Sergei Vinogradov
16.06.1869 - 05.02.1938
“A European from head to foot—not only in his appearance, but his whole nature, beginning with his views on art and ending with how he painted!” That is what Sergei Vinogradov’s friends and acquaintances had to say about the artist. Yet he had been born into the family of a clergyman in the settlement of Nekrasovskoye in the Yaroslavl Region (formerly the village of Bolshiye Soli in Kostroma Province). But he managed to acquire an excellent education: first at the Moscow school of painting, sculpture and architecture, and later at the Academy of Arts in St. Petersburg. He himself taught at the Stroganov Institute of Art for several years. A member of the intelligentsia and a first-class expert on paintings, Vinogradov‘s works were frequently exhibited - he travelled around Europe and was acquainted with well-known artists. He is even said to have discovered the work of Paul Cezanne. A pupil of Vasily Polenov and an admirer of Isaac Levitan, he took part in creating the Russian Artists’ Union; Igor Grabar wrote about the outstanding organizational qualities of Vinogradov: “His contribution is very productive (…) he can tell who is playing the fool, but talented, and who is worth nothing.” After the revolution, Vinogradov organized exhibitions of Russian art abroad.
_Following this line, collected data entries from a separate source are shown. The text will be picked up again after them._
crystal, symmetry, system, functional, remark, result, measured
(100) orthorhombic perovskite CdSnO₃ surface, -, 8.4 Å film, DFT-LDA, -, calculated band gap 0.8 eV, bulk CdSnO3 (Pnma): band gap = 3.0 eV (powder)
B4PAs2Sb, R3m, "(11-20) surface, 8.5 Å film", PET-MAD-S 1.6 (machine-learned potential), -, surface energy 1.4 J/m^2, -
Ga₄Al₃As₆Sb, Cm, "neutral antisite arsenic on the aluminum sublattice (As_Al) (site 1 of 3), 56-atom cell", r2SCAN meta-GGA, -, M_tot per cell 0.063 μ_B; largest on-site spin moment 0.009 μ_B, -
(100) La₃Si₂C₂ surface, I4/mmm, 9.5 Å film, HSE06 hybrid DFT, doubtful: it includes the strain energy of another functional's geometry, surface energy 1.2 J/m^2, -
SnGeSSe, Pm, "neutral Sn vacancy (site 3 of 4), 32-atom cell, from the pure elements", rev-vdW-DF2, doubtful, formation energy E_f 2.0 eV, -
Ga3Al2N2As3, Cm, "Be substituting for Al (next to 2 N), 1 in 8", GAM, doubtful: it includes the strain energy of another functional's geometry, substitution energy 0.8 eV, -
Co₅IrPd₆, Cm, close pair, BEEF-vdW, -, DOS within ~0.4 eV of EF 1.146 states/eV per atom; spin polarisation in the vicinity of the Fermi level -52.95 %; largest on-site spin moment 1.986 μ_B, -
MgBi₄O₈, P1̄, "fluorine at the oxygen position (F_O) (next to 3 Bi), 1 in 16", DSH, doubtful, calculated largest Eg near the Fermi energy 1.404 eV, -
KGeF₃, P2₁/m, -, HSE06 hybrid DFT, -, calculated band gap 5.2 eV, -
Sr₂LaFe₃O₉, P3̄m1, "ruthenium at the iron position (Ru_Fe) (site 1 of 2), 1 in 9", DFT (PBEsol), -, DOS within ~0.4 eV of EF 0.351 states/eV per atom; spin polarisation in the vicinity of the Fermi level -36.97 %; M_tot per cell 28.46 μ_B; largest on-site spin moment 2.674 μ_B, -
KCrO₂, C2/m, -, r2SCAN meta-GGA, -, calculated largest Eg near the Fermi energy 2.680 eV; calculated gap between the highest occupied and lowest unoccupied levels 2.680 eV, -
MgPt₄NiPd₃, Fmm2, -, MACE-MPA-0 (machine-learned potential), -, atomic volume 15 Å³/atom, -
TiO, P6̄2m, "palladium at the titanium position (Pd_Ti) (6-fold site), 1 in 18", DFT (PBEsol), -, substitution energy 5.5 eV, -
zircon-type YVO₄, -, "platinum at the yttrium position (Pt_Y), 1 in 6", HSE06 hybrid DFT, -, calculated largest Eg near the Fermi energy 2.154 eV; calculated gap between the highest occupied and lowest unoccupied levels 2.154 eV; M_tot per cell 1 μ_B; largest on-site spin moment 0.514 μ_B, undoped YVO4 (I41/amd): band gap = 3.7 eV (host lattice of activated phosphor)
(101̄0) Sc₃CoAl₃Sn₂ surface, P6̄2m, 18.0 Å film, r2SCAN meta-GGA, -, surface energy 1.1 J/m^2, -
RaAg₂SiS₄, I222, -, HSE06 hybrid DFT, -, median photon energy of the optical transitions 6.935 eV, -
Ca2InGaN2, P4mm, "neutral Ga vacancy, 24-atom cell", MVS, -, DOS within ~0.4 eV of EF 0.294 states/eV per atom, -
Al₄CO₄, Cmc2₁, "sulfur at the oxygen position (S_O) (site 2 of 3), 3.12% S", r2SCAN meta-GGA, doubtful: the cell isn't fully relaxed, calculated largest Eg near the Fermi energy 3.265 eV; calculated gap between the highest occupied and lowest unoccupied levels 3.265 eV, -
NiAlS₂, I4̄2d, -, LAK, doubtful: it includes the strain energy of another functional's geometry, formation energy from the elements -0.9 eV atom⁻¹, -
β-Sr2SiO4, P21/c, "K substituting for Sr (8-fold site), 1 in 8", r2SCAN meta-GGA, -, substitution energy 5.1 eV, -
FeNi4Al, C2/m, "(100) surface, 7.6 Å film", DFT-LDA, -, electron work function 4.6 eV, -
MgRh₂Ga₄, P4₂/mnm, "neutral antisite magnesium on the rhodium sublattice (Mg_Rh), 28-atom cell, from the pure elements", PET-OMat-S (machine-learned potential), -, formation energy E_f 1.9 eV, -
ScZrRuCo, P4mm, -, MACE-MPA-0 (machine-learned potential), -, atomic volume 17 Å³/atom, -
(010) Ca₂Pd₂Ga surface, C2/c, 8.5 Å film, HSE06 hybrid DFT, -, DOS within ~0.2 eV of EF 0.398 states/eV per atom, -
Mn₄CuAl₅, P4/mmm, -, DFT (PBEsol), -, transverse wave speed cT in a polycrystalline solid 3.898 km/s; θD from elastic constants 552.3 K, -
SnZnS₂, Cm, -, rVV10, doubtful: it relaxed to a cell whose proportions differ from the given one's by over 8%, calculated band gap 1.1 eV, -
BaAl2Ge2, I4/mmm, -, DFT (PBEsol), -, atomic volume 23 Å³/atom, volume = 23.56 Å³/atom (diffraction)
(112̄0) Co₄ZnGa₃ surface, R3̄m, 4.0 Å film, HISS, -, calculated band gap 0.0 eV, -
Heusler NbCo2Al, Fm-3m, "neutral Al-on-Nb antisite, 32-atom cell", DFT (PBEsol), -, DOS within ~0.4 eV of EF 0.531 states/eV per atom; spin polarisation in the vicinity of the Fermi level 24.82 %; M_tot per cell 13.93 μ_B; largest on-site spin moment 0.979 μ_B, -
CdZn₅O₆, P31m, -, r2SCAN meta-GGA, -, calculated largest Eg near the Fermi energy 0.889 eV; calculated gap between the highest occupied and lowest unoccupied levels 0.889 eV, -
ZrSe2, P63mc, "sheet, 3 layers", HSE06+D3, -, mean distance to the closest neighbouring atom 2.684 Å; height difference Δz between the highest and lowest atoms 15.99 Å; avg. interlayer spacing 6.428 Å, -
Pt₂SeS, P4/mmm, -, LAK, -, atomic volume 18 Å³/atom, -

In 1923 he, together with his colleagues Konstantin Somov and Igor Grabar, left the Soviet Union to set up a show. The exhibition opened a year later in New York and then went on to several other cities in the USA and Canada. But Sergei Vinogradov never returned to post-revolutionary Russia. He settled instead in Riga, where he opened his own school of art, and painted and taught right up to his death 12 years later.